Draft a Quality Workhorse RB#1
Following this strategy, you’ll need your RB#1 to be consistent. You’ll overpay for Arian Foster or Adrian Peterson, so aim for a second-tier performer like Steven Jackson or a Michael Turner. The money saved here will go taking chances on two RBs with upside for your RB#2 slot.

Aim for Upside at RB#2
Here’s the point: You’re drafting two RB#2s, hoping that one breaks out. Instead of busting big bucks for your RB#2 and considerably less for RB#3, add the money together and split it between two players. You’ll be spending maybe 20 percent of your salary cap here. This might net you a Mark Ingram and a Tim Hightower. If one breaks out, you’ll win more weeks than if you lose, and if both break out, you have trade bait. Take a high-quality backup for your last spot.

Snag a Proven WR#1
You’ll need a rock-solid WR#1. WR is one of the most volatile positions, so consider stability in offensive scheme and quality QB play here when evaluating players—the WR’s talent can only take him so far. Hakeem Nicks might be a good choice—he’s got the talent and cast to put up top-five numbers but won’t cost as much as an Andre Johnson or a Roddy White, both of whom will command a premium on name alone.

Go for Emerging Stars at WR#2
Allot a fair amount of your budget for another quality WR, aiming for upside at WR#2. Tampa Bay Mike Williams or Jeremy Maclin (injury concerns can make for a bargain) might be a good call here. Both offer value as either could put up top-12 numbers, but will come at a WR#15-20 price.

Emphasize Consistency for Your WR#3
You don’t need big numbers from a WR#3, just regular points at a discount price. Think high-floor, low ceiling. This translates into a NFL WR#1 from an offense with question marks. In 2010, Santana Moss fit this description, and churned out enough points on a regular basis to support a championship team while coming at a low price. Moss is once again a candidate for this spot, while other candidates would be Mike Thomas and Steve Johnson. For your fourth and fifth slots, don’t spend much money and aim for deep, deep sleepers. Jerome Simpson and Denarius Moore might fill the bill here.

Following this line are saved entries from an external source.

- hexagonal La2O3 (P-3m1), interstitial F, with the pure elements as reservoirs: r2SCAN with HSE06 band edges (remark: a lower state may be missing; not checked against measurements) defect formation energy at mid-gap -3.45 eV, defect charge state q (E$_{F}$ at midgap) -1 e
- bilayer of α-In2Se3 (fourfold side up) on α-In2Se3 (fourfold side down) midway between AbBcA BaCcB and AbBcA CbAaC stacking, -2% in-plane biaxial strain, sites labeled bottom to top, uppercase for anions and lowercase for cations: optB86b-vdW (remark: not checked against measurements; a layer's own planes slip at some shifts, so it may keep its form only by symmetry; sensitive to the choice of valence shells) stacking energy with respect to AbBcA BaCcB 20.89 meV per unit cell, interlayer gap Δz between the interfacial atomic planes 3.118 Å
- ZnInGaO4 (R3m), B on In's site, ordered model, neutral, B relaxed off the site, like an interstitial beside a vacancy, 1e20 defects/cm³: r2SCAN + T-matrix and Boltzmann transport (remark: this method missed its lab check; the real, disordered material conducts heat much less well) avg. phonon-defect scattering rate (ΔIFC only, f = 0.5 THz) 0.11 ns⁻¹, avg. phonon-defect scattering rate (ΔIFC only, f = 1 THz) 1.7 ns⁻¹, avg. phonon-defect scattering rate (ΔIFC only, f = 1.5 THz) 9.5 ns⁻¹, avg. phonon-defect scattering rate (ΔIFC only, f = 2 THz) 31 ns⁻¹, avg. phonon-defect scattering rate (ΔIFC only, f = 3 THz) 100 ns⁻¹, avg. phonon-defect scattering rate (ΔIFC only, f = 4 THz) 120 ns⁻¹
- amorphous porous organosilicate (SiCOH) with a 2:3 molar ratio of methyl groups to silicon (Si$_{27}$C$_{18}$O$_{45}$H$_{54}$ structural model), reaction Si-O + NH3 → Si-NH2 + H-O of one molecule with one Si-O bond, lowest located in a site search for this bond type: PBE0-D3(BJ) on r2SCAN+rVV10 geometries (remark: barely checked against measurements; the glass is a bond-switching model; probably about 0.2 eV too low, to judge by coupled cluster on molecules) transition-state energy relative to the gas-phase molecule and pristine glass 0.99 eV
- CHCCHCCH/Mo(110): rev-vdW-DF2 smallest bond length between C of the adsorbate and Mo of the surface 2.16 Å, carbon–hydrogen bond length in the adsorbate 1.10 Å, length of the longest C-C bond within the adsorbed species 1.46 Å
- iridium monosilicide (IrSi) (Pnma), randomly located iridium vacancy defects (V_Ir), 12.0 defects per 100 lattice sites, i.e. 24% of the Ir sublattice: LDA on PBEsol geometries (remark: a cell changed shape, which a film might not allow) N(E$_{F}$) 0.27 states/(eV atom)
- elementary step CNH$_{2}$* + * → NH$_{2}$* + C* on W(110): harmonic transition-state theory on r2SCAN+rVV10//rev-vdW-DF2 (remark: the same calculation in rev-vdW-DF2 missed its lab check on barriers) 200 °C forward rate constant, log10(k/s⁻¹) 4.0, 300 °C forward rate constant, log10(k/s⁻¹) 5.7, 400 °C forward rate constant, log10(k/s⁻¹) 6.8, log10 of the reverse rate constant in s⁻¹ at 300 °C, per site at unit coverages -3.4
- free-standing (110) slab of monoclinic (P21/c) HfO$_{2}$ with 8 cation layers, 3 O adsorbed as peroxide per 38 Å² cell on each surface: r2SCAN+rVV10 (remark: not checked against measurements; rough) singlet-to-triplet excitation energy 3.8 eV
- Ir(CH$_{2}$CHCH$_{2}$)(CO)$_{2}$* fragmentation step giving Ir(CH$_{2}$CHCH$_{2}$)(CO)* + CO* on an Ir(111) slab: optB88-vdW//rev-vdW-DF2 (remark: the same calculation in rev-vdW-DF2 missed its lab check) E$_{a}$ from the adsorbed reactant 0.24 eV
- oxygen-deficient La-doped rutile TiO$_{2}$ (2 Ti-site La and 1 O vacancy in 12 f.u.), most stable configuration found, cell and ions fully relaxed, P1 symmetry, ideal rutile axes (a ≤ b): DFT-LDA (remark: not checked against measurements; the rutile cell is probably only metastable; the rutile cell is partly reconstructed; the rutile cell can't hold a distortion that may lower it; an anion lies between two sites, so this means little; the cell is polar, so this may be a frozen ferroelectric's response; undoped rutile TiO2 comes out much too soft; includes local shifts around the defects) P$_{ion}$ (formal charges) 32.5 μC/cm²
- one indium atom on an unsupported 1T-phase ZrS$_{2}$ monolayer with one sulfur vacancy on the upper side: r2SCAN+rVV10 (remark: this method missed its lab check; a site away from the opening is lower) E$_{bind}$ at the most favourable binding site, free-atom reference, positive when bound 2.35 eV, most favourable site energy per In atom relative to bulk In 0.30 eV, most favourable site energy, adatom on the perfect sheet taken as zero 0.13 eV
- free-standing (110) film of 7 cation layers cut from zinc blende (F-43m) AlN, indices in the a, b, c = 4.4, 4.4, 4.4 Å setting, adsorbate-free: r2SCAN+rVV10 (remark: not checked against measurements) layer-resolved ECoN averaged over both slab faces, cation layer 1 from the surface 3.0, layer-resolved ECoN averaged over both slab faces, cation layer 2 from the surface 4.0, layer-resolved ECoN averaged over both slab faces, cation layer 3 from the surface 4.0, layer-resolved ECoN averaged over both slab faces, cation layer 4 from the surface 4.0
- Cu (Fm-3m), in tension along [210], other stresses relaxed: r²SCAN tensile stress (true) at 10% extension 5.10 GPa
- beta-Si3N4 (P63/m), B on Si's site next to C on Si's site, in its lowest form at each charge: DD-r2SCAN (remark: the pair may not be bound; its two charges lie on unlike sites or axes; not checked against measurements) E(-/0) - E$_{VBM}$ 2.00 eV, dε(0/-1)/dP, referenced to the VBM -40 meV/GPa, pressure coefficient of E$_{C}$ − ε(0/-1) 54 meV/GPa
- CH$_{3}$CH$_{2}$CHC* → CH$_{3}$CHCHC* + H* on the Si-terminated Mo$_{3}$Si(110) surface: harmonic transition-state theory on RPBE//rev-vdW-DF2 200 °C forward rate constant, log10(k/s⁻¹) 0.5, 300 °C forward rate constant, log10(k/s⁻¹) 2.6, 400 °C forward rate constant, log10(k/s⁻¹) 4.1, log10 of the reverse rate constant in s⁻¹ at 300 °C, per site at unit coverages 6.2
- Si(OH)(OtBu)3 adsorbed on hydroxylated α-Al2O3(0001), with 15.3 bridging OH per nm², coverage 0.73 per nm², intact: RPBE-D3//r2SCAN+rVV10 (remark: not checked against measurements) ΔE$_{ads}$ (negative means binding) -1.51 eV
- fluorinated ZnO(10-10) (wurtzite, rearranged, with F) following O → 2 F substitution at 4.5 sites/nm², reaction O(surface) + F2(g) → 2 F(surface) + 1/2 O2(g), 1.34 nm^2 surface supercell: rev-vdW-DF2//r2SCAN+rVV10 (remark: not checked against measurements; a rebuilt layer, which a real surface needn't reach) mean differential reaction energy over the range from zero to this coverage -4.06 eV
- N_O + F near the interface of amorphous Al$_{2}$O$_{3}$ on amorphous InGaZnO$_{4}$, 6.5 Å into the a-InGaZnO$_{4}$ from interface 1: HISS (remark: one site in one model; includes a wider rearrangement of the stack; an unsure charge correction; its depth differs with its charge; not checked against measurements) dissociation energy for release of a free F atom, defect charge q = +4 in both initial and final states 5.18 eV, energy required to remove the F atom to a free atom, with the Fermi level at the VBM of amorphous InGaZnO$_{4}$ 5.18 eV, fluorine binding energy (positive when bound, relative to the free atom) for a midgap Fermi level in amorphous InGaZnO$_{4}$ 4.54 eV
- OH-functionalized (0001) surface of 4H-SiC (one Si–OH bond per top Si atom), etch step (*C)3Si(OH) + H2O(g) → (*C)2Si(OH)2 + *CH (H2O breaking the Si-C back bond), supercell cross-section 0.98 nm²: HSE06-D3(BJ)//r2SCAN+rVV10 with a ωB97M-V cluster correction (remark: not checked against measurements; on the hexagonally stacked one of this polytype's two terraces) pre-reaction adsorption energy (negative = favorable) -0.41 eV, reaction energy from separated reactants to product 1.94 eV
- the aqueous cleavage of the Si-O bond of Si(OSiH3)(OH)2-OSiH3 (a cluster model of SiO2) by water, 3 further explicit waters, in pure water, associative path: r2SCAN-D4/SMD//B3LYP-D4 (remark: this method missed its lab check) Gibbs free energy barrier at 25 °C (largest rise from the reactants or any preceding minimum) 77.9 kJ mol⁻¹, common logarithm of the transition-state theory (TST) rate per bond per second in pure water at 25 °C -0.9
- MeOH adsorbed on a free monolayer of MoS2, with one top S in 16 missing, coverage 0.72 × 10¹⁴ cm⁻², molecular state: ωB97M-V//r2SCAN+rVV10 (remark: not checked against measurements) ΔE$_{ads}$ (negative means binding) -0.33 eV
- Mn-for-Cu substitution at the (211) twin boundary in θ-CuAl$_{2}$, one impurity atom per 0.74 nm²: RPBE (remark: not checked against measurements) Rice-Wang change in work of separation per solute atom, solute at its most stable site on either fracture surface (negative if embrittling) -0.09 eV
- a-InGaZnO (In:Ga:Zn = 4:2:3) with one O atom replaced by N, on the oxygen site formerly bound to gallium at 1.82 Å, zinc at 1.97 and 2.02 Å and indium at 2.26 Å: r²SCAN (remark: a learned potential made the glass; not checked against measurements, and a related check on crystals missed; one site in one model) reaction energy E$_{r}$ for occupying the vacant O site from ½N$_{2}$ (charge state going from 0 to -1, electron chemical potential at the CBM, negative if downhill) 0.60 eV, reaction energy E$_{r}$ for occupying the vacant O site from ½N$_{2}$ (charge state going from +2 to -1, electron chemical potential at the CBM, negative if downhill) 1.48 eV
- layered hexagonal (held flat) GaN with Sc on 33.3% of the cation sites, with the dopants confined to every second basal plane, stress-free, Ga32Sc16N48 cell: r2SCAN+rVV10 a-axis lattice parameter 3.465 Å, c 4.506 Å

Grab a Second-Tier TE with Upside
Get Greg Olsen or a similar second-tier TE with upside and backstop him with $1 sleeper like Ben Watson. You will overspend on an Antonio Gates or a Witten robbing you of the ability to spend on a sleeper RB. The position is deeper than it has ever been—save the money for another position.

Because You Have To: DST and Kickers
Place a minimum bid on a kicker; throw a few bucks at a top-five defense if possible, otherwise, take a flyer on the 49ers (playing in the NFC Weak) or the Lions.

To recap: Using this strategy, your starting lineup might look like Tom Brady, Steven Jackson, Tim Hightower, Hakeem Nicks, Jeremy Maclin, Santana Moss, Greg Olsen, a damned kicker, and the Niners. Not bad.

Good luck, and let me know how your draft turns out.